However, President Biden has waived sanctions on the pipeline, despite his stated opposition to the project, on the basis that it is near completion and the need to rebuild economic ties with key ally Germany. Strengthening bilateral relations clearly remains a priority under Biden's presidency. However, by hogtieing Belarus' economy to Russian gas and energy infrastructure, he is effectively forcing the country out of the Western orbit against the will of its people.
This example serves broader evidence of the West as two-faced, introducing sanctions only on defenceless nations or individuals to serve financial gains. Nations such as Ukraine and Belarus are easy pickings for a bully, the trifecta of UK, US, and EU blocs in this case. The actions of all three administrations demonstrate that when presented with a choice between their own bottom line and commitment to lauded Western values, the bottom line seemingly always wins.

- [Task to carry out]
According to the page excerpt on sanctions and the pipeline, with which key ally did President Biden see a need to rebuild economic ties?

- [Data shown]
In -14.931 10.532 1.23
In -9.952 10.457 1.324
N -11.386 4.72 2.249
N -3.537 2.45 2.321
N -6.557 4.529 2.465
N -13.67 11.783 2.475
N -8.906 7.184 2.592
N -6.076 9.307 2.614
N -13.877 7.118 2.672
N -11.091 9.28 2.656
Ge -7.664 3.327 3.572
In -2.515 1.15 3.726
Cd -4.719 3.6 3.741
In -12.445 5.956 3.718
In -7.471 6.22 3.724
Ge -9.969 8.245 3.727
Ge -14.925 8.267 3.722
In -12.458 10.533 3.718
In -7.471 10.504 3.694
Cd -10.325 3.639 3.764
In -7.392 0.677 3.87
N -10.992 7.085 4.778
N -6.025 7.18 4.835
N -13.829 9.314 4.806
N -8.859 9.31 4.809
N -6.487 2.528 4.944
N -8.408 4.553 4.935
N -11.417 2.414 5.138
N -13.476 4.727 5.167
In -4.952 1.233 6.188
In -9.98 1.254 6.223
Ge -12.459 3.557 6.222
In -14.936 5.919 6.202
In -9.959 5.889 6.176
Cd -12.445 8.186 6.153
Cd -7.484 8.232 6.247
Ge -7.451 3.55 6.307
N -13.573 2.491 7.288
N -8.556 2.461 7.295
N -11.336 4.646 7.255
N -6.396 4.692 7.266
N -6.19 0.02 7.418
In -12.48 1.202 8.631
In -7.487 1.197 8.677

Ge in place of one N atom (Cd8Ge9In24N39, charge -1), loosely relaxed in r2SCAN:
80
Lattice="-9.951 0 0 -4.9755 0 9.9311 -2.4878 11.789 -4.9656" pbc="T T T"
In -4.96 10.578 -3.737
In -9.795 10.412 -3.599
N -8.558 11.774 -2.417
N -8.865 7.089 -2.3
N -3.87 7.126 -2.316
N -11.025 9.233 -2.283
N -6.041 9.302 -2.349
Cd -4.917 3.652 -1.268
In -7.458 5.853 -1.255
Ge -4.957 8.221 -1.25
In -12.45 10.524 -1.298
Cd -9.937 3.549 -1.221
In -2.471 5.891 -1.249
Ge -9.942 8.166 -1.203
In -7.405 10.482 -1.178
N -6.052 7.099 -0.221
N -3.879 9.31 -0.156
N -11.014 7.065 -0.144
N -8.859 9.276 -0.135
Ge -8.809 0.02 -0.005
N -6.29 2.575 0.146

- [Result for this exercise]
Germany